* Selected excerpt *
━━━━━━━━━━━━━━━━

Sister Simone Campbell, the executive director of the Catholic social justice pressure group Network and leader of the Nuns on the Bus project, which tours the US to draw attention to social issues, said the report “reflects the difference that a different pope can make”.
 
She said: “It was really wonderful to have the document say that religious women, more than most, may understand Pope Francis’s call to care for the poor and marginalised. The invitation to dialogue – I really hope they mean it.”
 
The relief among the senior American nuns who had come to Rome for the presentation of the report was almost tangible. Mother Mary Clare Millea, the superior general of the Apostles of the Sacred Heart of Jesus, who headed the investigation, broke down briefly when she reached the passage of her prepared statement in which she thanked the cardinal and his deputy “for responding to us with sensitivity, respect and clarity”.
 
She finished her report in January 2012 and had been waiting for the Vatican’s reaction ever since.
 
Sister Sharon Holland, the outgoing president of the LCWR, which was targeted in 2012, said the remit of the investigation had been “troubling”. But, she said, “Today we are looking at an affirmative and realistic report which, we know, is based on the study of written responses and on countless hours of attentive listening.”
 
Sister Marcia Allen, the LCWR’s president-elect, said the results were “very positive,” and the 2012 attitude seemed completely absent in the new report. “I think this report will create new avenues for women religious – and women in general – to begin to move to a position in the church where they can be a part of real decision-making.”
 
However, Ellen Euclide, director of programmes at Call to Action, a group lobbying for change in the Catholic church, said the disappointment of the 2012 criticism had not yet gone away. “People still know … it was a demeaning way to treat women who have devoted their lives to ministry,” she said. “I don’t think that’s changed. ”
 
“But I do think people saw some hope in the way the report came out,” she added. “We do feel a new energy in the Vatican, and hopefully it breaks down some of the patriarchy that led to the [2012] mandate.”
 
She wants a formal apology for the 2012 censor and mandate, but Campbell said she thought such an event was unlikely. “Rome will never say they’re wrong. I think they’re just going to let it run out. They won’t say ‘oops.’ But life is changing around it.”

━━━━━━━━━━━━━━━━

* Exercise *
Use the text on the Vatican's report about American nuns to answer these questions.
(a) Which project does Sister Simone Campbell lead?
(b) In what month and year did Mother Mary Clare Millea finish her report?
(c) What word did Sister Sharon Holland use to describe the remit of the investigation?

* Entries supplied *
━━━━━━━━━━━━━━━━

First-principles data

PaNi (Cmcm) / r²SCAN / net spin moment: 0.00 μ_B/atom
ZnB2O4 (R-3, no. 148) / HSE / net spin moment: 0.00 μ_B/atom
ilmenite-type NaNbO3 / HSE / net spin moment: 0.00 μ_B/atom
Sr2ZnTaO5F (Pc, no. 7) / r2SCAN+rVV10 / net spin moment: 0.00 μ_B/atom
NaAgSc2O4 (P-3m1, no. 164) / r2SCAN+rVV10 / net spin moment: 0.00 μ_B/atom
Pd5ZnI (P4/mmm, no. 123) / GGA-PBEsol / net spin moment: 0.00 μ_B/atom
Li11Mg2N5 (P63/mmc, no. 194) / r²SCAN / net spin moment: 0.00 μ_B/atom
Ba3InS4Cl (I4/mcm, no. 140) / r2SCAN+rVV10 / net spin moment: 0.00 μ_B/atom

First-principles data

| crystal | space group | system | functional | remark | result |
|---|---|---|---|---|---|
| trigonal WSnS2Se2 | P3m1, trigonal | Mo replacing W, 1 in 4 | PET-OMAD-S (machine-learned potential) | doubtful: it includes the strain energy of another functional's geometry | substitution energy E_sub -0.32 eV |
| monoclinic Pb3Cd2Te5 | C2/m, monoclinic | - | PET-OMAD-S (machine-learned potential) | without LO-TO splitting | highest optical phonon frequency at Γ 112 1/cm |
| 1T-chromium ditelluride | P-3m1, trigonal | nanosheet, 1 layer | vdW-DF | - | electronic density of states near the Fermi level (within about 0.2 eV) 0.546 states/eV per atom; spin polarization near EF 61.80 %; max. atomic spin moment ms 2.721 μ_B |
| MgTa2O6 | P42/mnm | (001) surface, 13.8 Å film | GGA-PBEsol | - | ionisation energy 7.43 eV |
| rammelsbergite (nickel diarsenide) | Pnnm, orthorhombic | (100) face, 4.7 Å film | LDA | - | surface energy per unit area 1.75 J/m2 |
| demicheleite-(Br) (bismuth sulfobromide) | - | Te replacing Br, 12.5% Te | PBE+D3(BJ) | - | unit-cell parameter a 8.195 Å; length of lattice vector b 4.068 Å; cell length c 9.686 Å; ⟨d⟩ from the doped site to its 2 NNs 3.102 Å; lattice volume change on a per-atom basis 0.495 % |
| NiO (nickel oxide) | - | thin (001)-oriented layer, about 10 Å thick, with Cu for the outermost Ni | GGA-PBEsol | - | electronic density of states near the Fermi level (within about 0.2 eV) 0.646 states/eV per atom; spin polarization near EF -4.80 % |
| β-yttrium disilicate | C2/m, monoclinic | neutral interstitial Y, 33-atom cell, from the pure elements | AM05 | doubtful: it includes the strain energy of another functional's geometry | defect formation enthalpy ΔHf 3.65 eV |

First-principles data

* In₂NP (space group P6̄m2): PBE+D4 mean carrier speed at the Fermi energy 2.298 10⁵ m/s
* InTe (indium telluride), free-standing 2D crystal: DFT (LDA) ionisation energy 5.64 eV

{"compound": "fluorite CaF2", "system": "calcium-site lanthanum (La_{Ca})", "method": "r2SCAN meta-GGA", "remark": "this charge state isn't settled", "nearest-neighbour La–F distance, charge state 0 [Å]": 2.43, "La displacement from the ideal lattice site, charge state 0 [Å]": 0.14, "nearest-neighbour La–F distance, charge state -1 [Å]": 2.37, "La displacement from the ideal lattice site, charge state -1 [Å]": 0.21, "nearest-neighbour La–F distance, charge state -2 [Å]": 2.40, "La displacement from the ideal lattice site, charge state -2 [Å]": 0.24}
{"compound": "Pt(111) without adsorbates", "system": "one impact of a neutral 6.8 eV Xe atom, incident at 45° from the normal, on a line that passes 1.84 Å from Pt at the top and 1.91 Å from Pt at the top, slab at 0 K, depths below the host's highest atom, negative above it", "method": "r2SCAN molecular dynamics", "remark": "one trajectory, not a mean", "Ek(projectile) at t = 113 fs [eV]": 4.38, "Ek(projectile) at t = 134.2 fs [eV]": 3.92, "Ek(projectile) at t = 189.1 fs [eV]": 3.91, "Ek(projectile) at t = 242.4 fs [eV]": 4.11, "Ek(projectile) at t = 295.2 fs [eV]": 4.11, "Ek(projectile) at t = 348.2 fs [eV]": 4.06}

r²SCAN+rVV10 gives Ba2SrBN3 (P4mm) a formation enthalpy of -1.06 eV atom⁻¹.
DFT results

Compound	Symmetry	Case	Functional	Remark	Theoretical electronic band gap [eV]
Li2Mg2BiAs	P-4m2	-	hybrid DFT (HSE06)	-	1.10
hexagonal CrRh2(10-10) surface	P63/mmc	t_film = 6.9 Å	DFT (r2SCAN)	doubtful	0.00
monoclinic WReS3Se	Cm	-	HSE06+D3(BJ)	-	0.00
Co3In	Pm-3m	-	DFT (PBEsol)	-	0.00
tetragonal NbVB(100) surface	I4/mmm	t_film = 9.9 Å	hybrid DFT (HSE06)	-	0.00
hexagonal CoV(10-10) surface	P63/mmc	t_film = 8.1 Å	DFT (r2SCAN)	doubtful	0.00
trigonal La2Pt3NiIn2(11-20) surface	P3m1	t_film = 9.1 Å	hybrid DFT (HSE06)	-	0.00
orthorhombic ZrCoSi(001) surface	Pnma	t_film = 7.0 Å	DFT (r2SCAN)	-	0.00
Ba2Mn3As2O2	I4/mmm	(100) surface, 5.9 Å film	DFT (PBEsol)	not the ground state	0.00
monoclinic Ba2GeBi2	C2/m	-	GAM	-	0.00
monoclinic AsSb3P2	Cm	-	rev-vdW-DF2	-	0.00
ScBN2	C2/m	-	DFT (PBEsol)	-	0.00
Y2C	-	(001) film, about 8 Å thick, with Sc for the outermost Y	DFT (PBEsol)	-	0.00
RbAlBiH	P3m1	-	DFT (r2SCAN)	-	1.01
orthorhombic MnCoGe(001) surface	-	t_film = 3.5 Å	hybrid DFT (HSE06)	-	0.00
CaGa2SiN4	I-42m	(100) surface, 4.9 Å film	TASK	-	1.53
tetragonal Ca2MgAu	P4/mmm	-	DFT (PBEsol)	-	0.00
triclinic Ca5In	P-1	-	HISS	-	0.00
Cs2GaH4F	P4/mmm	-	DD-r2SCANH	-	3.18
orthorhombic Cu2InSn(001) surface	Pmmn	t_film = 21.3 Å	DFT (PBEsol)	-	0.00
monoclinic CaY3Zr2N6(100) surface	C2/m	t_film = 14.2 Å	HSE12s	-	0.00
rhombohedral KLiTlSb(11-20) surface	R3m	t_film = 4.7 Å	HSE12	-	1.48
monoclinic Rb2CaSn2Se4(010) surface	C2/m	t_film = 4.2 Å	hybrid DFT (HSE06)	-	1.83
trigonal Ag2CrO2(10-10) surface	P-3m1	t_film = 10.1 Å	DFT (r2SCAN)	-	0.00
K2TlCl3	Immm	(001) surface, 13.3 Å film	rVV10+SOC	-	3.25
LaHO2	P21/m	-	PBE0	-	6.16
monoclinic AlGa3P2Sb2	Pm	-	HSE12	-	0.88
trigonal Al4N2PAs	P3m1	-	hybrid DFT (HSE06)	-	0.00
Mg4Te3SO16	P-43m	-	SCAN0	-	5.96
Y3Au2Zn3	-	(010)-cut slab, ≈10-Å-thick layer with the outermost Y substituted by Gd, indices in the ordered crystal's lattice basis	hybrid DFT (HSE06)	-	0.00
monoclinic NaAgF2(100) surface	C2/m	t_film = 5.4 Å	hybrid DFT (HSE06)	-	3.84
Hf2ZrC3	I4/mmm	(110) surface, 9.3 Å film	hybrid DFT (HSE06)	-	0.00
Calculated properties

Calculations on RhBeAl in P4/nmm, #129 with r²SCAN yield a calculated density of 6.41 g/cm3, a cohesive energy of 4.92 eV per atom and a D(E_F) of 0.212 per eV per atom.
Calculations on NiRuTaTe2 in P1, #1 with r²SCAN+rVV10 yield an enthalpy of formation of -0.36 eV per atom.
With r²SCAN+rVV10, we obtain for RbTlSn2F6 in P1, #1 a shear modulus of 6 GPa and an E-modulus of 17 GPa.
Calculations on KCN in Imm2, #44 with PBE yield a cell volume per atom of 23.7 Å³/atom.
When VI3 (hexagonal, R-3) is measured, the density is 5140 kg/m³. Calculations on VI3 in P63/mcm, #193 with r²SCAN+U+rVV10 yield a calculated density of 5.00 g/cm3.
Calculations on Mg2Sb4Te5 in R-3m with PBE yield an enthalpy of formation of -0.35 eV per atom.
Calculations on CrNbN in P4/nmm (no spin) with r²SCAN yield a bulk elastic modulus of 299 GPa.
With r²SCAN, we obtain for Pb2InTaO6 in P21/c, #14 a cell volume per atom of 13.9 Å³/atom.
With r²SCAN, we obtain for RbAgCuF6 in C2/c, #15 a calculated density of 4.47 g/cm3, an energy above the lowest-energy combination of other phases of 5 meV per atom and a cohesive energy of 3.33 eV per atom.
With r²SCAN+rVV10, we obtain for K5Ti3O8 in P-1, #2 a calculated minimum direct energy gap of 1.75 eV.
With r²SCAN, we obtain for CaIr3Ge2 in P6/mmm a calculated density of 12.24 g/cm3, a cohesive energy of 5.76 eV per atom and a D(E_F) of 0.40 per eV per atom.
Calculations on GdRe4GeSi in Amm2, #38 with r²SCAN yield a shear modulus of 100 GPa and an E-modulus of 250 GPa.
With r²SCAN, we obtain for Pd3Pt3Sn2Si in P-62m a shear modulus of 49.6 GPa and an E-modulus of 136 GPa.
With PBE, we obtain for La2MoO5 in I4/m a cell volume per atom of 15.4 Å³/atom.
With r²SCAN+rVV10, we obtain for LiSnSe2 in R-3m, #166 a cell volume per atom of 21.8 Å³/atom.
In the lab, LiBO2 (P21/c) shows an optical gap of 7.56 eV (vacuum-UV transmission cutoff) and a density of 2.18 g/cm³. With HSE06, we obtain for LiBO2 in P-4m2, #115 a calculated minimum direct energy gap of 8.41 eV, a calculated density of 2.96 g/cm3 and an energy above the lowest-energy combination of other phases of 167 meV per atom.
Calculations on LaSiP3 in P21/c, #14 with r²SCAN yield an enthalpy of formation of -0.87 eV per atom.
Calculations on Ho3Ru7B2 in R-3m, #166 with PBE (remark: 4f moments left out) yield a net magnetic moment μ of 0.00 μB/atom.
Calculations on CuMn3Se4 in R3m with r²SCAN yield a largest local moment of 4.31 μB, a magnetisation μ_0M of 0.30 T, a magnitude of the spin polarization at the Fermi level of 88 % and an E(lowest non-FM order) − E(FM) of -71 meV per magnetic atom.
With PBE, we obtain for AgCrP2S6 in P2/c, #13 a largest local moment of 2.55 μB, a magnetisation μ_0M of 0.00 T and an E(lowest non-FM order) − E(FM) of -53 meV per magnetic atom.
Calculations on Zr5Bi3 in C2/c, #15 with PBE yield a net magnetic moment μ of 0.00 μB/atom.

━━━━━━━━━━━━━━━━

* Exercise answer *
(a) Nuns on the Bus
(b) January 2012
(c) "troubling"